Look through the entries below and extract exactly the lines from the one containing "atom -2.64 e |" through the one containing "atom) 0.027 |", ends included.

Stored items
⟨
Calculated properties

| compound | space group | method | remark | result |
|---|---|---|---|---|
| ZrTi2Ir2In3 | Amm2 | DFT (r2SCAN) | - | average Bader volume per Zr atom 13.7 Å³; average Bader volume per Ti atom 10.6 Å³; average Bader volume per Ir atom 23.6 Å³; average Bader volume per In atom 21.9 Å³ |
| RbMnTiCl6 | C2/c | r2SCAN+U+rVV10 | - | magnetic moment 0.67 μB per atom |
| C6H15NO4 | C2 | r2SCAN+rVV10 | - | theoretical band gap 4.86 eV |
| V2Mo5 | C2/m | DFT (r2SCAN) | - | elastic stiffness C11 430 GPa; elastic stiffness C12 152 GPa; elastic stiffness C13 177 GPa; elastic stiffness C22 455 GPa; elastic stiffness C23 151 GPa; elastic stiffness C33 432 GPa |
| CaMg2Cu | P4/nmm | DFT (r2SCAN) | - | average net Bader charge per Ca atom 1.31 e; average net Bader charge per Mg atom 0.67 e; average net Bader charge per Cu atom -2.64 e |
| La3Rh4Ge4 | I-43m | DFT (r2SCAN) | - | unscreened Drude plasma frequency ħω_p 1.91 eV; lowest plasmon frequency 13.75 eV; absorptance averaged over the solar spectrum in the opaque limit 48 %; luminous transmittance T_lum for a 10 nm thin film 24 %; mean ε2 over 800–2500 nm (interband only, no Drude term) 28 |
| La4BiAsSe2 | P2/m | r2SCAN+rVV10 | - | width of the hyperbolic region 0.00 eV; mean ε2 over 800–2500 nm (interband only, no Drude term) 3.9 |
| Ta4NiPt | P4/mcc | DFT (r2SCAN) | - | modulus of rigidity (G) 105 GPa; elastic modulus 275 GPa; Poisson's ratio 0.31; crystallographic density Dx 16.4 g/cm^3; inverse volume compressibility 240 GPa; universal anisotropy index A^U 0.24 |
| La2FeZnC | P4/mmm | DFT (r2SCAN) | - | largest local spin moment inside an integration sphere 2.04 μB |
| Mn2CoPtN | P4/mmm | DFT (r2SCAN) | - | interband contribution to ε2 at 3 eV 16; interband contribution to ε2 at 5 eV 8.4 |
| Y2P | Pnma | DFT (r2SCAN) | - | interband contribution to ε2 at 0.5 eV 27; interband contribution to ε2 at 0.75 eV 25; interband contribution to ε2 at 1 eV 25; interband contribution to ε2 at 1.25 eV 21; interband contribution to ε2 at 1.5 eV 17; interband contribution to ε2 at 2 eV 11 |
| Sc4Cu3Ag | P4/mmm | DFT (r2SCAN) | - | nearest-neighbour bond length d(Sc–Cu) 2.80 Å; nearest-neighbour bond length d(Sc–Ag) 2.95 Å |
| Ca5Pd2Ag | I4/mcm | DFT (r2SCAN) | - | reflectance at a wavelength of 450 nm 51 %; reflectance at a wavelength of 550 nm 62 %; reflectance at a wavelength of 633 nm 68 %; reflectance at a wavelength of 650 nm 68 % |
| Rh2Ga | P63/mmc | DFT (r2SCAN) | - | Drude plasma energy ħΩ_p 5.00 eV; RMS Fermi velocity 4.75 ×10⁵ m/s; product of resistivity and mean free path 9.64 ×10⁻¹⁶ Ω m²; ħω_p,min 4.01 eV; plasma frequency along the direction where it is highest 6.54 eV; electrical resistivity times electron mean free path (ρ·λ) for transport along the best axis 5.53 ×10⁻¹⁶ Ω m² |
| Sc5Se7 | C2/m | DFT (r2SCAN) | - | orbital-resolved DOS at EF for Sc 3d (eV⁻¹ per Sc atom) 0.49; orbital-resolved DOS at EF for Se 4p (eV⁻¹ per Se atom) 0.027 |
| SrGa4Al3 | P4/mmm | DFT (r2SCAN) | - | orbital-resolved DOS at EF for Sr 4d (eV⁻¹ per Sr atom) 0.17; orbital-resolved DOS at EF for Ga 4s (eV⁻¹ per Ga atom) 0.072; orbital-resolved DOS at EF for Ga 4p (eV⁻¹ per Ga atom) 0.23; orbital-resolved DOS at EF for Al 3p (eV⁻¹ per Al atom) 0.19 |
| AcSi7P10 | P1 | DFT (r2SCAN) | - | orbital-resolved DOS at EF for Ac 6d (eV⁻¹ per Ac atom) 0.48; orbital-resolved DOS at EF for Ac 5f (eV⁻¹ per Ac atom) 0.057; orbital-resolved DOS at EF for Si 3p (eV⁻¹ per Si atom) 0.15; orbital-resolved DOS at EF for P 3p (eV⁻¹ per P atom) 0.090 |
| UTe2Br6 | P-1 | r2SCAN+rVV10 | - | average Bader volume per U atom 18.6 Å³; average Bader volume per Te atom 35.1 Å³; average Bader volume per Br atom 37.4 Å³ |
| Rh3Pt3Sn2 | Pmmm | DFT (r2SCAN) | metallic, and in good metals electrons carry most of the heat | K/G 2.28; P-wave velocity VP 4.86 km/s; transverse speed of sound 2.56 km/s; Debye-averaged speed of sound 2.86 km/s; Debye characteristic temperature 341 K; κL,min 0.89 W/m-K |
| ordered Sr3BiAs0.5P0.5 | P21/c | r2SCAN+rVV10 | - | elastic stiffness C44 20.1 GPa; elastic stiffness C55 14.9 GPa; elastic stiffness C66 21.0 GPa; elastic stiffness C15 -0.2 GPa; elastic stiffness C25 -0.5 GPa; elastic stiffness C35 0.8 GPa |
| Hf2VIn | P4/mmm | DFT (r2SCAN) | - | magnetization 0.25 T; DOS spin polarization at EF -48 % |
| BaZnInBi2 | C2/m | r2SCAN+rVV10 | - | cell volume per atom 33.0 Å³ per atom |
| NiScS2 | P3m1 | DFT (r2SCAN) | - | reflectance at a wavelength of 450 nm 29 %; reflectance at a wavelength of 550 nm 35 %; reflectance at a wavelength of 633 nm 39 %; reflectance at a wavelength of 650 nm 38 % |
| La2Pt3CuGe4 | P-4m2 | DFT (r2SCAN) | - | real part of the dielectric constant at a wavelength of 633 nm -1.3; imaginary part of the dielectric constant at a wavelength of 633 nm 11 |
| Li2Sc2HfS6 | C2/m | r2SCAN + SOC | - | split-off energy Δso 0.12 eV; hole-band spin splitting 0.00 meV; valence-band spin-splitting strength αv 0.00 eV Å; SOC-induced conduction-band spin splitting 0.00 meV; conduction-band spin-splitting coefficient α 0.00 eV Å |
| NiAs-type MoN | P63/mmc | DFT (r2SCAN) | metallic, and in good metals electrons carry most of the heat | K/G 1.58; P-wave velocity VP 8.66 km/s; transverse speed of sound 5.08 km/s; Debye-averaged speed of sound 5.63 km/s; Debye characteristic temperature 779 K; κL,min 2.3 W/m-K |
| Sc2Ni2Sn | P4/mbm | DFT (r2SCAN) | - | theoretical fundamental gap including spin–orbit effects 0.00 eV |
| C4H8O8V | Aea2 | r2SCAN+U+rVV10 | - | average Bader volume per V atom 7.5 Å³; average Bader volume per H atom 3.6 Å³; average Bader volume per C atom 6.7 Å³; average Bader volume per O atom 16.2 Å³ |
| Tl2PbThSe4 | P2/m | r2SCAN+rVV10 | - | theoretical band gap 1.33 eV |
| La2NiPtN | P21/m | DFT (r2SCAN) | - | K0 100 GPa |
| Sr2LaRh4Sb3 | P-4m2 | DFT (r2SCAN) | - | magnetization 0.027 T; DOS spin polarization at EF 8 % |
| Nd2NiB10 | Pbam | DFT (r2SCAN) | - | interband contribution to ε2 at 3 eV 9.2; interband contribution to ε2 at 5 eV 8.5 |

Within HSE06+D3(BJ), Ta₂Hf₂S₅Se₃ (P3m1, trigonal) (P = 1.5 GPa) is found to have a theoretical Eg of 0.00 eV.
Al₂Ga₂AgCu₃Te₈ (C2, monoclinic) (under biaxial strain of +0.8% in the (001) plane) was studied in r2SCAN meta-GGA, where its theoretical Eg equals 0.37 eV.
Within HSEsol, Au₂Ag₂Pt (Cm, monoclinic) is found to have a theoretical Eg of 0.00 eV.
CuAu-ordered GaP₀.₅As₀.₅ (under biaxial strain of +2% in the (001) plane) was studied in HSE06@PBE, where its theoretical Eg equals 1.61 eV. In experiments on unstrained GaP0.5As0.5 (alloy, F-43m), the band gap is 2.0 eV (300 K).
Within DFT (PBEsol), Zn₂Ag₂Sr₃P₄ (P3̄m1, trigonal) (+2.4% biaxial strain in (101̄0), no Poisson relaxation) is found to have a theoretical Eg of 0.00 eV.
TaZrSTe₃ (P3m1, trigonal) (under biaxial strain of +3% in the (0001) plane) was studied in rVV10, where its theoretical Eg equals 0.00 eV.
Mg₄KPAs₂ (P4/mmm, tetragonal) (P = 4 GPa) was studied in GW (G0W0 from r2SCAN), where its theoretical Eg equals 1.80 eV.
MoCuO₄ (Cmcm, orthorhombic) (under uniaxial strain of +2.4% in the [100] direction) was studied in r2SCAN meta-GGA, where its theoretical Eg equals 0.66 eV.
Within DFT-LDA, Sn₂Cu₅Au (Pmm2, orthorhombic) is found to have a theoretical Eg of 0.00 eV.
rock salt CoO (Fm3̄m, cubic) was studied in HSE06 hybrid DFT (remark: not the ground state; doubtful: the run may have ended in a false, metastable or unconverged electronic or spin state), where its theoretical Eg equals 0.00 eV.
ZnPt₅Fe₂ (I4/mmm, tetragonal) (NSP calculation) was studied in HSE06 hybrid DFT, where its theoretical Eg equals 0.00 eV.
Co₅Ir (P6̄2m, hexagonal) (sheared by +1.2% between the [11̄00] and [0001] axes) was studied in HSE06 hybrid DFT (remark: doubtful: the cell isn't fully relaxed), where its theoretical Eg equals 0.00 eV.
CrSn₂Te₂F₂ (P4̄m2, tetragonal) (+4.5% biaxial strain in (001), no Poisson relaxation) was studied in DFT (PBEsol) (remark: not the ground state), where its theoretical Eg equals 0.00 eV.
Within LAK, TaHf₅ (P6̄2m, hexagonal) is found to have a theoretical Eg of 0.00 eV.
Within PBEsol+SOC, AlY (Cmcm, orthorhombic) is found to have a theoretical Eg of 0.00 eV.
Within HSE06 hybrid DFT, Sn₂ZnNiU₂ (P6̄m2, hexagonal) is found to have a theoretical Eg of 0.00 eV.
Within HSE06 hybrid DFT, Al₃Pt₂SrBa (Cm, monoclinic) is found to have a theoretical Eg of 0.00 eV.
NiMnSeS₃ (Cm, monoclinic) was studied in rev-vdW-DF2, where its theoretical Eg equals 0.00 eV.
Within HSE06 hybrid DFT, NiRh₂Ru₇ (P3m1, trigonal) (under biaxial strain of -3% in the (0001) plane) is found to have a theoretical Eg of 0.00 eV.
Within rev-vdW-DF2, Fr3CuAg2Sb2 (C2/m) is found to have a theoretical Eg of 1.12 eV.
Within DFT-LDA, CdSnO2 (Pmn21) (+0.75% uniaxial strain along [010]) is found to have a theoretical Eg of 0.00 eV.
Within DFT-LDA, Cs2HI (P4/mbm) is found to have a theoretical Eg of 2.60 eV.
CdSe (R3̄m, rhombohedral) was studied in B3LYP, where its theoretical Eg equals 1.88 eV. Measurements on CdSe (hexagonal) find a band gap of 1.75 eV (direct, A valence band).
C₁₀HgMn₂O₁₀ (P1̄, triclinic) was studied in DFT-LDA, where its theoretical Eg equals 2.90 eV.
Within DFT (PBEsol), ordered PdSi₀.₂₅Ge₀.₇₅ (Pmm2, orthorhombic) is found to have a theoretical Eg of 0.00 eV.
CdAg₂STe (P3m1, trigonal) was studied in HSE06 hybrid DFT, where its theoretical Eg equals 0.60 eV.
ZnMgSr₄Sb₄ (Cm, monoclinic) (under biaxial strain of +1.5% in the (001) plane) was studied in HSE06 hybrid DFT, where its theoretical Eg equals 1.09 eV.
Ni₂ZrMg (P4/mmm, tetragonal) (P4/mmm-ordered, unlike-pair fraction 33%) was studied in PBEsol+DMFT, where its theoretical Eg equals 0.00 eV.
α-CsReO4 (I41/amd) (at 6 GPa) was studied in r2SCAN0, where its theoretical Eg equals 6.73 eV.
CS₁₄ (R3̄m, rhombohedral) (P = 4.5 GPa) was studied in r2SCAN0, where its theoretical Eg equals 4.11 eV.
Within AM05, Li2MoO4 (Fd-3m) is found to have a theoretical Eg of 4.03 eV.
Sr₆SiGeO₂ (P4/mmm, tetragonal) was studied in HSE06 hybrid DFT, where its theoretical Eg equals 0.26 eV.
⟩
## Exercise response
| CaMg2Cu | P4/nmm | DFT (r2SCAN) | - | average net Bader charge per Ca atom 1.31 e; average net Bader charge per Mg atom 0.67 e; average net Bader charge per Cu atom -2.64 e |
| La3Rh4Ge4 | I-43m | DFT (r2SCAN) | - | unscreened Drude plasma frequency ħω_p 1.91 eV; lowest plasmon frequency 13.75 eV; absorptance averaged over the solar spectrum in the opaque limit 48 %; luminous transmittance T_lum for a 10 nm thin film 24 %; mean ε2 over 800–2500 nm (interband only, no Drude term) 28 |
| La4BiAsSe2 | P2/m | r2SCAN+rVV10 | - | width of the hyperbolic region 0.00 eV; mean ε2 over 800–2500 nm (interband only, no Drude term) 3.9 |
| Ta4NiPt | P4/mcc | DFT (r2SCAN) | - | modulus of rigidity (G) 105 GPa; elastic modulus 275 GPa; Poisson's ratio 0.31; crystallographic density Dx 16.4 g/cm^3; inverse volume compressibility 240 GPa; universal anisotropy index A^U 0.24 |
| La2FeZnC | P4/mmm | DFT (r2SCAN) | - | largest local spin moment inside an integration sphere 2.04 μB |
| Mn2CoPtN | P4/mmm | DFT (r2SCAN) | - | interband contribution to ε2 at 3 eV 16; interband contribution to ε2 at 5 eV 8.4 |
| Y2P | Pnma | DFT (r2SCAN) | - | interband contribution to ε2 at 0.5 eV 27; interband contribution to ε2 at 0.75 eV 25; interband contribution to ε2 at 1 eV 25; interband contribution to ε2 at 1.25 eV 21; interband contribution to ε2 at 1.5 eV 17; interband contribution to ε2 at 2 eV 11 |
| Sc4Cu3Ag | P4/mmm | DFT (r2SCAN) | - | nearest-neighbour bond length d(Sc–Cu) 2.80 Å; nearest-neighbour bond length d(Sc–Ag) 2.95 Å |
| Ca5Pd2Ag | I4/mcm | DFT (r2SCAN) | - | reflectance at a wavelength of 450 nm 51 %; reflectance at a wavelength of 550 nm 62 %; reflectance at a wavelength of 633 nm 68 %; reflectance at a wavelength of 650 nm 68 % |
| Rh2Ga | P63/mmc | DFT (r2SCAN) | - | Drude plasma energy ħΩ_p 5.00 eV; RMS Fermi velocity 4.75 ×10⁵ m/s; product of resistivity and mean free path 9.64 ×10⁻¹⁶ Ω m²; ħω_p,min 4.01 eV; plasma frequency along the direction where it is highest 6.54 eV; electrical resistivity times electron mean free path (ρ·λ) for transport along the best axis 5.53 ×10⁻¹⁶ Ω m² |
| Sc5Se7 | C2/m | DFT (r2SCAN) | - | orbital-resolved DOS at EF for Sc 3d (eV⁻¹ per Sc atom) 0.49; orbital-resolved DOS at EF for Se 4p (eV⁻¹ per Se atom) 0.027 |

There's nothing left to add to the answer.